Perhaps I might crowbar in here a quote from F.A.Ridley's The Assassins, his comparison of the unorthodox Ismaili cult founded by Hasan-ibn-Sabah and Trotsky's Fourth International:

"The perogatives[sic] of 'the Commander of the Faithful' were increasingly usurped by barborous Turkish mercenaries,-as inept at government, religion,or anything else except war, as Turks have down to our own day usually demonstrated themselves to be".

ejh

the Han in Xinjiang are roughly as numerous and in roughly the same position as the Russian-speaking Ukrainians.

Is this right as far as economic position is concerned though? Unless I misunderstand things, the Han in Xinjiang are disproportionately among the more economically privileged strata of society which I don't believe is especially true of Russian-speaking Ukranians. (Of course I may be wrong on either point.)

ajay

dsquared: Ukraine=Xinjiang=Krajina, of course, another area with interesting ethnic/settlement politics. (Come to that, doesn't "Wales" mean something similar too?)

Richard J

As does Wallachia, I think.

skidmarx

A spokesman for the Uighur-American Association on C-Span yesterday said that Xinjiang translates as "new territory".

Phil

The "Wal" of Wales, Cornwall, Wallonia and 'walnut' means 'foreign' rather than 'borderland'; in the British examples it's the area beyond the borderland, and basically translates as "here be dragons". The English Krajina is the Marches (from an old Germanic word for 'border'). Not sure where the Walloons got the name - they've always struck me as rather ordinary French people shifted a bit up and to the right.

Wallachia is different - home of the Vlachs.

Something else I learned recently - nobody in the region has ever referred to "Austria" as "southern land", which is what the name means in Latin; it's just a mistransliteration of Österreich, which means "eastern kingdom".

Richard J

Which, interestingly, started off as the Ostmark before its progressive (re-[1])Germanisation in the early part of the last millennium.

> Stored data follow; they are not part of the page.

- hexagonal CaCu5 in No. 191: r²SCAN maximum zone-center phonon frequency without the nonanalytic correction 262 1/cm, frequency of the lowest-lying optical mode 102 1/cm, frequency of Ca vibrating in phase with its periodic images 166 1/cm
- YAl3C3 in P63/mmc: r²SCAN maximum zone-center phonon frequency without the nonanalytic correction 854 1/cm, frequency of the lowest-lying optical mode 29 1/cm, r.m.s. frequency √⟨ω²⟩ of the vibrational modes 445 1/cm
- trigonal CdAlBr4 in No. 147: r2SCAN+rVV10 maximum zone-center phonon frequency without the nonanalytic correction 440 1/cm, dominant Raman peak position (120–400 cm⁻¹ window) 121 1/cm, Raman scattering efficiency of the strongest peak in the 120–400 cm⁻¹ range 263.6 10⁻⁹ per cm and steradian, Raman efficiency summed over all non-longitudinal modes between 120 and 400 cm⁻¹ 457.9 10⁻⁹ per cm and steradian, peak area of the strongest Raman mode in the 120–400 cm⁻¹ region normalized to the area of the entire spectrum 26 %
- tetragonal LiTaH4 in No. 141: r²SCAN maximum zone-center phonon frequency without the nonanalytic correction 1760 1/cm, frequency of the lowest-lying optical mode 124 1/cm, frequency of H vibrating in phase with its periodic images 1227 1/cm
- orthorhombic VReSi4 in No. 65: r²SCAN maximum zone-center phonon frequency without the nonanalytic correction 470 1/cm, frequency of the lowest-lying optical mode 196 1/cm, r.m.s. frequency √⟨ω²⟩ of the vibrational modes 306 1/cm
- tetragonal CsAlTiO4 in No. 82: r2SCAN+rVV10 maximum zone-center phonon frequency without the nonanalytic correction 980 1/cm, dominant Raman peak position (120–400 cm⁻¹ window) 300 1/cm, Raman scattering efficiency of the strongest peak in the 120–400 cm⁻¹ range 34.1 10⁻⁹ per cm and steradian, Raman efficiency summed over all non-longitudinal modes between 120 and 400 cm⁻¹ 70.6 10⁻⁹ per cm and steradian, peak area of the strongest Raman mode in the 120–400 cm⁻¹ region normalized to the area of the entire spectrum 25 %
- orthorhombic AlSeBr in No. 29: r2SCAN+rVV10 maximum zone-center phonon frequency without the nonanalytic correction 445 1/cm, dominant Raman peak position (120–400 cm⁻¹ window) 148 1/cm, Raman scattering efficiency of the strongest peak in the 120–400 cm⁻¹ range 588.3 10⁻⁹ per cm and steradian, Raman efficiency summed over all non-longitudinal modes between 120 and 400 cm⁻¹ 721.9 10⁻⁹ per cm and steradian, peak area of the strongest Raman mode in the 120–400 cm⁻¹ region normalized to the area of the entire spectrum 53 %
- rhombohedral Er4YAl15 in No. 166: r²SCAN maximum zone-center phonon frequency without the nonanalytic correction 311 1/cm, frequency of the lowest-lying optical mode 88 1/cm, r.m.s. frequency √⟨ω²⟩ of the vibrational modes 223 1/cm
- tetragonal Ti2CuH2 in No. 139: r²SCAN maximum zone-center phonon frequency without the nonanalytic correction 1353 1/cm, frequency of the lowest-lying optical mode 158 1/cm, vibrational frequency of H with all other atoms fixed 1248 1/cm
- Li6CaAlSi in P3m1: r²SCAN maximum zone-center phonon frequency without the nonanalytic correction 417 1/cm, frequency of the lowest-lying optical mode 117 1/cm, r.m.s. frequency √⟨ω²⟩ of the vibrational modes 272 1/cm
- Sr2OsH6 in Fm-3m: r²SCAN maximum zone-center phonon frequency without the nonanalytic correction 1909 1/cm, frequency of the lowest-lying optical mode 132 1/cm, frequency of H vibrating in phase with its periodic images 1184 1/cm
- MoH2 in P63mc: r²SCAN maximum zone-center phonon frequency without the nonanalytic correction 1500 1/cm, frequency of the lowest-lying optical mode 181 1/cm, frequency of H vibrating in phase with its periodic images 1193 1/cm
At the r2SCAN+U shifted to the HSE06 gap level, ZnNiMnF6 [P-31c] shows a long-wavelength limit of the optical refractive index n∞ of 1.53, an optical permittivity ε_opt of 2.34, a 589 nm refractive index of 1.54, a long-wavelength refractive-index anisotropy of 0.019, a birefringence at 589 nm of 0.020 and an Abbe coefficient of 64.
According to r2SCAN+rVV10, Ba2HfTiSe6 [R-3m] has an avg. Bader vol. (Ba) of 28.3 Å³, an avg. Bader vol. (Hf) of 12.7 Å³, an avg. Bader vol. (Ti) of 9.4 Å³ and an avg. Bader vol. (Se) of 31.9 Å³.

| formula | space group | system | method | cubic forces at classical thermal displacements percent of harmonic | four phonon percent of heat carrying phonons scattering | tunnelling percent of conductivity |
|---|---|---|---|---|---|---|
| CuInW2O8 | C2/c, monoclinic | calculated at 600 K | DFT (r2SCAN) | 21 | 20 | 31 |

We ran PBEsol on layered hexagonal phase of GaN with a lanthanum cation fraction of 16.7%, constrained to stay flat (lattice-matched in plane to wurtzite (0001), biaxially strained by +1%, one SQS supercell (Ga40La8N48)) (remark: not checked against measurements) and found that its total energy relative to the wurtzite-structure film is 396.6 meV per formula unit.
When F at the bcc Mo Σ11 (332)[1-10] symmetric tilt boundary (replacing molybdenum 1.4 Å from the grain-boundary plane, one solute atom for every 0.93 nm²) is calculated with r2SCAN (remark: this method missed its lab check), the solute segregation energy, referenced to a substitutional site in bulk Mo (negative values favour segregation) is -1.47 eV.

Computed values

Within vdW-DF2, selenium-site bromine (Br_{Se}) in Hf2SnS5Se (P3m1, no. 156) (1 out of 4) (remark: doubtful) is found to have a net magnetic moment of the simulation cell (spin only) of 0.002 μ_B and a largest atomic spin magnetic moment of 0.000 μ_B. C substituting for N (1-fold site) in LiN3 (R-3m) (1 in 24) was studied in DFT (PBEsol), where its net magnetic moment of the simulation cell (spin only) equals 0.999 μ_B and its largest atomic spin magnetic moment equals 0.347 μ_B. A neutral Ge vacancy (site 3 of 5) in SiGe5N8 (Pm) (28-atom cell) was studied in PBEsol+D3, where its net magnetic moment of the simulation cell (spin only) equals 3.999 μ_B and its largest atomic spin magnetic moment equals 0.813 μ_B. Within B3PW91, zinc-site gold (Au_{Zn}) in ordered Mg0.5Zn0.5TlF3 (Fm-3m, no. 225) (1 out of 4) is found to have a net magnetic moment of the simulation cell (spin only) of 1 μ_B. S substituting for N (site 3 of 3) in α-P3N5 (C2/c) (1 in 30) was studied in DFT (r2SCAN), where its net magnetic moment of the simulation cell (spin only) equals 1 μ_B and its largest atomic spin magnetic moment equals 0.125 μ_B. As substituting for Se in Sr5Se4Te (I4/m) (1 in 16) was studied in r²SCAN+D4, where its net magnetic moment of the simulation cell (spin only) equals 1 μ_B and its largest atomic spin magnetic moment equals 0.597 μ_B. Within r²SCAN+D3(BJ), a neutral Se-on-Ga antisite (site 1 of 4) in Ga4Al4Se7S (P3m1) (48-atom cell) is found to have a net magnetic moment of the simulation cell (spin only) of 1 μ_B and a largest atomic spin magnetic moment of 0.279 μ_B. Mercury-site copper (Cu_{Hg}) in BaPbHgO2Br2 (Cm, no. 8) (1 out of 4) was studied in DFT (PBEsol), where its net magnetic moment of the simulation cell (spin only) equals 1 μ_B and its largest atomic spin magnetic moment equals 0.469 μ_B. Rhodium-site nickel (Ni_{Rh}) in InRhF6 (R-3, no. 148) (1 out of 4) was studied in AM05 (remark: doubtful), where its net magnetic moment of the simulation cell (spin only) equals 3 μ_B. F substituting for O (site 1 of 6) in TaNbO5 (C2) (1 in 30) was studied in v2-sregTM, where its net magnetic moment of the simulation cell (spin only) equals 1.018 μ_B and its largest atomic spin magnetic moment equals 0.578 μ_B. Within DFT (r2SCAN), silicon-site bismuth (Bi_{Si}) in ordered Sn1.5Si1.5N4 (P-6, no. 174) (1 out of 6) (remark: doubtful) is found to have a net magnetic moment of the simulation cell (spin only) of 0.333 μ_B and a largest atomic spin magnetic moment of 0.077 μ_B. Within DFT (r2SCAN), silicon-site iron (Fe_{Si}) in Bi2Si3O9 (P63/m, no. 176) (1 out of 6) is found to have a net magnetic moment of the simulation cell (spin only) of 4 μ_B and a largest atomic spin magnetic moment of 3.077 μ_B.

[1] Depending on how much credence you're willing to give to the Roman's analysis about them lot over the Rhine and Danube.

ajay

Wiki seems to think that Xinjiang means "New Frontier" or "New Territory". And also says that the final conquest of the region by the Manchus in 1876 was backed by loans from British banks - we were worried about the Russians, you see...

Richard J

in 1876 was backed by loans from British banks - we were worried about the Russians, you see...

I didn't know this, but my immediate reaction was 'ah, of course...'

ajay

I really should reread Peter Hopkirk, I think.